Sometimes it amuses me to picture the chickens as tiny velociraptors.  Especially as they steal bits of my lunch, or swarm towards me when I call them in for food.  If they knew that it was what I wanted, they’d probably do headstands for cheese.  They adore leftover scrambled egg, and I imagine their chickeny brains saying, “WOW!  This is exactly what I need to make eggs!!”.  The chickens are only slightly skittish, and are very food-motivated, and it’s lovely watching them out muttering to each other, singing their morning egg song, and doing their busy chickeny stuff.

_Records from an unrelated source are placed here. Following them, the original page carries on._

DFT results

| compound | symmetry | case | theory | remark | result |
|---|---|---|---|---|---|
| MoMn8Ni9Al18(1 1 0) slab | C2/m, no. 12 | - | r2SCAN meta-GGA | - | E_surf 1.90 J m-2 |
| CaNiIn2 | Cmcm, no. 63 | - | r2SCAN+rVV10 | - | mass per unit volume 6.50 g/cc; signed distance to the hull of all other phases (positive above) 0 meV/atom; cohesive energy of the solid 3.55 eV per atom; density of states at the Fermi level 0.46 per eV per atom |
| Hg3W2O9 | P21/m, no. 11 | - | HSE06 hybrid DFT | - | electronic dielectric constant 3.00; frequency of the lowest Γ-point optical mode 10 cm-1; highest phonon frequency at Γ with the non-analytical term correction 1021 cm-1 |
| ZrVAl | Amm2 | - | r2SCAN meta-GGA | - | largest local moment 2.05 Bohr magnetons; magnetization 0.00 T; Fermi-level spin polarization magnitude 0.00 % |
| ordered Cd0.25Zn0.75Se | P-43m, no. 215 | point defect Cl_i | r2SCAN meta-GGA | with the framework broken | E_bind (single Cl interstitial) -1.35 eV |
| V6MnSi(2 1 0) slab | Pm-3, no. 200 | - | r2SCAN meta-GGA | on (210), with the saddle 0.85 eV below the gas | r2SCAN activation energy for H2O dissociation from the gas phase 0.00 eV |
| Zr27AsTe26 | P-6m2, no. 187 | - | r2SCAN meta-GGA | - | ΔEf -1.05 eV per atom |
| V3O5(1 0 0) slab | P2/c, no. 13 | - | r2SCAN+U | may be polar | E_surf 1.30 J m-2 |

Our chickens come from a more production-oriented organic farm to the west of us, which fed chickens well but for management reasons kept them inside.  Initially, fearing the twofold doom of all-chickens-eaten-by-predators and chicken-poop-everywhere, I started building them an outside run.  I thought it would take a day to get it put together, but stopping every thirty seconds to help kids do things really makes one’s work take longer.  On the morning of the second day, hearing the chickens muttering about their inadequate inside space and looking at the beautiful green stuff outside in need of scratching, I shrugged my shoulders and let them out.  It’s been at least two months, and we have lost one chicken to ?exposure?, but otherwise have our full compliment.  And though we do have a  fair amount of chicken poop, it mostly goes on places that could use a bit of chicken fertility.

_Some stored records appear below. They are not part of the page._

Q: What does DFT (LDA) give for TiO2 in the rutile structure ((111) film at +0.5% biaxial strain, space group C2/m) (remark: not checked against measurements)?
A: The calculated band gap is 1.84 eV.

Q: What does r²SCAN+rVV10 give for CF2 precursor or reactant on an unpassivated monoclinic ZrO2(-111) surface (coverage 0.75 per nm², intact) (remark: partly dissociated, with a bond stretched by over 18%; at best metastable, as a reacted form is lower in r2SCAN+rVV10; a bond of the surface opens)?
A: The net Bader charge on the adsorbate is -0.09 e and the vacuum level shift on adsorption is 0.34 eV.

Task: estimate the optB88-vdW on rev-vdW-DF2 geometries result for an ordered monolayer of the thiol C18H38S (R-SH → RS* + H*, R = octadecyl, H* on a surface anion) on bare monoclinic WO3(001) (1.84 molecules per nm², 1 per cell) (remark: this kind of calculation missed its lab check; such changes were mostly too negative; protons moved, so the layer isn't quite the equation's product).
Answer: change in work function on coating (the step in the vacuum level, with no band bending) -1.20 eV

Q: What does LAK on r²SCAN geometries give for an O atom (bonded to 1 In, 1 Ga and 2 Zn; 3.25 Å from the defect) at an O vacancy (charge +2; the missing O was bonded to 1 Ga and 2 Zn; nearest metals Zn at 2.4 Å, Zn at 2.5 Å, Ga at 3.0 Å, Zn at 3.6 Å and Zn at 3.6 Å) in a-InGaZnO (In:Ga:Zn = 1:1:2) (remark: such values missed their lab check; a learned potential made the glass)?
A: The quadrupole coupling C_Q of ¹⁷O is -2.91 MHz.

Task: estimate the rev-vdW-DF2 result for CCN on Rh(111) (remark: this method missed its lab check).
Answer: formation energy (against CH4(g), NH3(g) and H2(g)) 3.70 eV

Task: estimate the DFT-r2SCAN result for YNi2Al3 (P6/mmm) (r2SCAN structure).
Answer: ballistic conductance per area (across the (0001) plane) 0.461 ×10¹⁵ S/m², ballistic conductance per area (across the (10-10) plane) 0.392 ×10¹⁵ S/m², ballistic conductance per area (across the (11-20) plane) 0.390 ×10¹⁵ S/m² and ballistic conductance per area (across the (10-11) plane) 0.473 ×10¹⁵ S/m²

Q: What does B2GP-PLYP-D3(BJ)//ωB97X-D3(BJ) give for LaCl3⁻ formation through loss of neutral C2H4 in DEA to gaseous LaCl3(C2H4) (remark: not checked against measurements)?
A: The thermochemical threshold energy at 0 K is -0.71 eV.

Q: What does DFT-r2SCAN give for cleavage fracture along a (100) sheet of H_i defects in molybdenum (Im-3m) (10.07 H per nm² or 1 per primitive cell of the plane, neutral cell, cut between atomic planes 1.58 Å apart, with H on the relaxed surface after cleaving) (remark: may depend on the slab's thickness; r2SCAN probably overstates the clean faces' magnetism)?
A: The work function (of the face with H) is 4.80 eV.

Q: What does LAK on r²SCAN geometries give for an O atom (bonded to 2 In and 1 Ga; 3.21 Å from the defect) at interstitial H (charge -1; as H on metal; nearest metals In at 1.7 Å, In at 3.1 Å, In at 3.2 Å, Ga at 3.4 Å and Ga at 3.5 Å) in a-InGaZnO (In:Ga:Zn = 2:2:1) (remark: such values missed their lab check; a learned potential made the glass; usually not the lowest form at this charge; includes a lasting rearrangement of the glass)?
A: The quadrupole coupling C_Q of ¹⁷O is 4.64 MHz.

Q: What does PBE0-D3(BJ)//ωB97X-D3(BJ) give for the gas-phase dissociative electron attachment e⁻ + GaH2(OMe) → GaH(OMe)⁻ + H (remark: not checked against measurements)?
A: The thermochemical threshold energy at 0 K is 1.77 eV.

Q: What does DFT-HSE06 give for Laves phase CsBi2 (Fd-3m) (r2SCAN structure) (remark: without dispersion, so weakly bound layers or chains may lie too far apart)?
A: The mean Fermi velocity is 12.0 ×10⁵ m/s.

Q: What does r²SCAN+rVV10//rev-vdW-DF2 give for the reaction SiBr2CH3* → CH3* + SiBr2* on Si-terminated NbSi2(10-12) (remark: not checked against measurements)?
A: The reaction energy (each species adsorbed separately) is -0.10 eV.

Q: What does rev-vdW-DF2 give for Hf(OEt)4 adsorbed on Ru(0001), with a quarter layer of O in hcp hollows (2×2) (coverage 0.57 per nm², intact)?
A: The shortest bond from adsorbate Hf to surface Ru is 2.81 Å.

Q: What does r²SCAN+rVV10 give for the removal of one surface atom as Ti(g) on rearranged form of bare C54-TiSi2(001), after adsorbing 7.7 H per nm² (1.57 nm² cell) (remark: not checked against measurements; a rebuilt layer, which a real surface needn't reach; an upper bound)?
A: The removal energy (at the easiest site found, with any ligands taken from the surface) is 7.21 eV.

Task: estimate the CCSD(T)//ωB97X-D3(BJ) result for gaseous W(OH)4 (name: tetrahydroxotungsten) (remark: not checked against measurements).
Answer: vertical ionization energy 7.33 eV, adiabatic ionization energy 6.74 eV, adiabatic electron affinity 0.89 eV and anion vertical detachment energy 1.47 eV

Q: What does DFT-r2SCAN give for Bi at the Cu/SiO2 coincidence phase boundary, (111) plane of Cu against the O-terminated (0001) plane of α-quartz SiO2 (one solute atom per 0.66 nm², matched at 4:1 surface cells, rotated by 0°, SiO2 strained by 2.8% and 2.8%) (remark: not checked against measurements; an idealized interface, with no sites tried inside the SiO2)?
A: The segregation energy from a substitutional site in bulk Cu (negative if bound) (most stable site) is -1.09 eV.

Task: estimate the optB88-vdW//rev-vdW-DF2 result for SiCl3N(CH3)2_ad → SiCl2N(CH3)2_ad + Cl_ad on RhSi(011) (MnP-type, Si-terminated, axes b < a < c) (remark: not checked against measurements).
Answer: reaction energy (each species adsorbed separately) -1.56 eV

Q: What does HSE06 ΔSCF on r²SCAN+rVV10 geometries give for a surface Zn atom (bonded to 3 O, and to N of the adsorbate; 1.6 Å below the adsorbate-free surface's top heavy atom) beside reacted SiH(NMe2)3 (split into C6H18N3Si (on O and Zn) and H (on Ga)) on InGaZnO4 (amorphous, bare surface) (coverage 0.86 per nm²) (remark: its lab check passed, but had no case like this; one small patch, and a learned potential made the glass; other products may be lower)?
A: The core-level Zn 2p3/2 binding-energy shift (relative to the substrate's own line) is 0.09 eV.

Q: What does RPBE//rev-vdW-DF2 give for the reaction Al(iPr-amd)(CH3)2* → Al(iPr-amd)(CH3)* + CH3* on Al-terminated θ-CuAl2(001) (iPr-amd: N,N'-diisopropylacetamidinate) (remark: the barrier may be too low, as DFT didn't follow the whole path; the reactant is unbound in this method, so this means little; the top lies below the separated reactants or products)?
A: The activation barrier from the adsorbed reactant is -0.06 eV.

Q: What does transition-state theory on r²SCAN+rVV10 give for the reaction HfCp2Cl2 → Hf(C5H5)Cl2* + C5H5* (HfCp2Cl2 = dichlorobis(cyclopentadienyl)hafnium) on TiN (100), bare (1.16 nm² cell, gas at 10 Pa) (remark: this method missed its lab check on sticking probabilities; the path was followed in a higher electronic state)?
A: The log10 of the net rate per site in s⁻¹, ignoring competing reactions (150 °C) is -1.7, the log10 of the net rate per site in s⁻¹, ignoring competing reactions (250 °C) is -0.2, the log10 of the net rate per site in s⁻¹, ignoring competing reactions (350 °C) is -0.3 and the log10 of the net rate per site in s⁻¹, ignoring competing reactions (450 °C) is -0.3.

Q: What does DFT-PBEsol give for monoclinic (P21/c) HfO2 with Ba on 6.25% of the cation sites and compensating vacancies on 3.12% of the O sites (stress-free, one quasi-random Hf30Ba2O62 cell)?
A: The mean static permittivity (at fixed strain) is 19.3, the lowest principal static permittivity (at fixed strain) is 16.4, the middle principal static permittivity (at fixed strain) is 19.3 and the highest principal static permittivity (at fixed strain) is 22.2.

Task: estimate the r²SCAN+rVV10 result for one Pd adatom on freestanding perfect 1H-WSe2 monolayer with the in-plane lattice expanded by 2% biaxially (where it lands).
Answer: Bader charge of Pd 0.04 e, Hirshfeld moment of Pd 0.00 μB, net spin moment 0 μB, shortest Pd-Se distance 2.43 Å and shortest Pd-W distance 2.84 Å

Q: What does RPBE//rev-vdW-DF2 give for the reaction CoO(Cp)* → CoO* + (Cp)* on Co(0001) (remark: the saddle has no imaginary mode on a rigid slab; the barrier may be far too high, as the path may not begin at the reactant's lowest pose)?
A: The activation barrier from the adsorbed reactant is 1.43 eV.

Q: What does DFT-r2SCAN give for a vacancy of As next to interstitial H in zinc-blende AlAs (F-43m) (charge -2, Cs symmetry)?
A: The bond length H-Al (the shortest at the defect, 64-site cell, one k-point) is 1.629 Å and the net spin moment is 0 μB.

Happy outside chickens, scratching in the broom
Happy outside chickens, scratching under the broom

The problems with free-ranging chickens do not end with the aforementioned twofold doom, however.  If we want our chickens to earn their keep in non-scratching ways, we have to be able to find their eggs.  Despite their ample compliment of nesting spots in the coop, our chickens find creative spots to keep their eggs.  For a little while, their preferred spot was inside a tent filled with hay.

Giant Nest!
Giant Nest!

This made finding eggs relatively easy.  Once the tent was emptied, the chickens found a lovely spot in the straw inside our hay shelter.  We assumed that the expected winter laying slowdown was upon us, and resigned ourselves to fewer delicious chicken-presents, until someone noticed that there were eggs on the floor of the shelter, and that there were so many eggs in a little cubby in the hay that the chickens could no longer fit inside.  Now, laying has slowed again, and we’re wondering where the eggs will pile up next.

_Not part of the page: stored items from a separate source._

## TiNbCo4 (space group F-43m), neutral Nb-on-Ti antisite, 24-atom cell
DFT (PBEsol) results
remark: doubtful
net spin moment of the cell: 5.466 μB

## orthorhombic GaAlO₃ (space group Pmn2₁, orthorhombic)
HSEsol results
theoretical band gap: 4.2 eV
experiment: GaAlO3 (alloy, R-3c): band gap 6.45 eV (film, XPS energy-loss onset)

## trigonal CdHgSe₂ (space group P3m1, trigonal)
DFT (PBEsol) results
theoretical gap between filled and empty levels: 0.000 eV

## monoclinic ZrVS₂Se₂ (space group Pm, monoclinic), isolated sheet, 2-layer-thick film
vdW-DF2 results
density of states within about 0.2 eV of the Fermi level: 0.456 states/eV per atom
spin polarisation near the Fermi level: 82.53 %
largest spin moment on one atom: 1.307 μB

## tetragonal BaAl₂Te₄ (space group I422, tetragonal)
DFT (PBEsol) results
theoretical band gap: 1.4 eV

## TaMoSSe3 (space group P3m1)
rev-vdW-DF2 results
remark: doubtful
density of states within about 0.4 eV of the Fermi level: 0.381 states/eV per atom

## monoclinic Bi₃SbTe₆ (space group Cm, monoclinic), isolated sheet, 1L
PBE+D3(BJ) results
electron affinity: 4.2 eV

## TiHfCN (space group R3m), (11-20) surface, 7.8 Å film
DFT (PBEsol) results
density of states within about 0.2 eV of the Fermi level: 0.278 states/eV per atom

## hexagonal NbMoSe₂Te₂ (space group P6̄m2, hexagonal), Bi(Te) defect, 1 out of 8
PBE+D3(BJ) results
density of states within about 0.4 eV of the Fermi level: 0.417 states/eV per atom

## rhombohedral ScAlN₂ (space group R3̄m, rhombohedral), (112̄0) face, 4.6 Å thick film
DFT (PBE) results
work function: 3.6 eV

## monoclinic HSnPO₃ (space group Cc, monoclinic), isolated sheet, 2-layer-thick film
TPSS results
ionization energy: 5.9 eV

## hexagonal diamond Sn (space group P63/mmc), (10-11) surface, 8.8 Å film, hydrogen-capped
PBE+D3(BJ) results
remark: doubtful: it includes the strain energy of another functional's geometry
surface energy relative to the bulk and H2 molecules: 0.614 J/m²

## SnSiGe2S4Se4 (space group Pm), neutral S vacancy (next to 2 Ge and 1 Sn), 24-atom cell, from the pure elements
DFT (LDA) results
remark: doubtful: it includes the strain energy of another functional's geometry
formation energy: 1.4 eV

## rhombohedral NaBiTi₂O₆ (space group R3, rhombohedral), V(Ti)⁰ defect (6-fold site), 30 atoms per supercell
DFT (PBEsol) results
theoretical widest gap near the Fermi level: 0.878 eV
theoretical gap between filled and empty levels: 0.259 eV
experiment: undoped Bi0.5Na0.5TiO3 (rhombohedral perovskite, R3c): band gap 3.3 eV

## orthorhombic ZrTiSi₄ (space group F222, orthorhombic), V(Si)⁰ defect (next to 9 Si, 3 Ti and 2 Zr), 36 atoms per supercell
DFT (PBE) results
mean outward shift of the defect site's first shell of neighbours: -0.064 Å
largest shift of a host atom: 0.928 Å

## monoclinic Ta₄Nb₂N₃ (space group C2/m, monoclinic)
SevenNet-0 (machine-learned potential) results
bulk modulus: 299 GPa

Our rooster, named Cocktail by one of the kids, is a bit of a sorry beast.  He roosters most diligently:  he watches for predators, takes care of the hens, and makes sure that there’s some fertilized eggs in the mix.  His tailfeathers were all pecked out by the hens at his previous home, though, and have not grown back despite a serious reduction in pecking.  About a week ago, I crept with a flashlight into the coop and slathered his poor red bottom in Bag Balm (recommended by our Cow Mentor), and today I saw little poky pinfeathers coming out.  Perhaps in a month or so he’ll have a glorious tail, but here’s what he looks like now:

Perhaps in a month or so, he'll have a glorious tail again, but here's what he looks like now.

The kids have been naming the chickens, and I have no clue who “Blueberry” or “Glorious” are, or any of a number of other names that have been given.  ‘Cocktail’ and ‘Featherless’ I remember, due to roosterness or descriptiveness, but the others are all Little Brown Hens.  The kids have asked that, if we end up eating any chickens, we eat Glorious first because she pecks people and steals lunches, so we’ll see how that turns out.

So far, despite our plans, we have yet to eat a single one.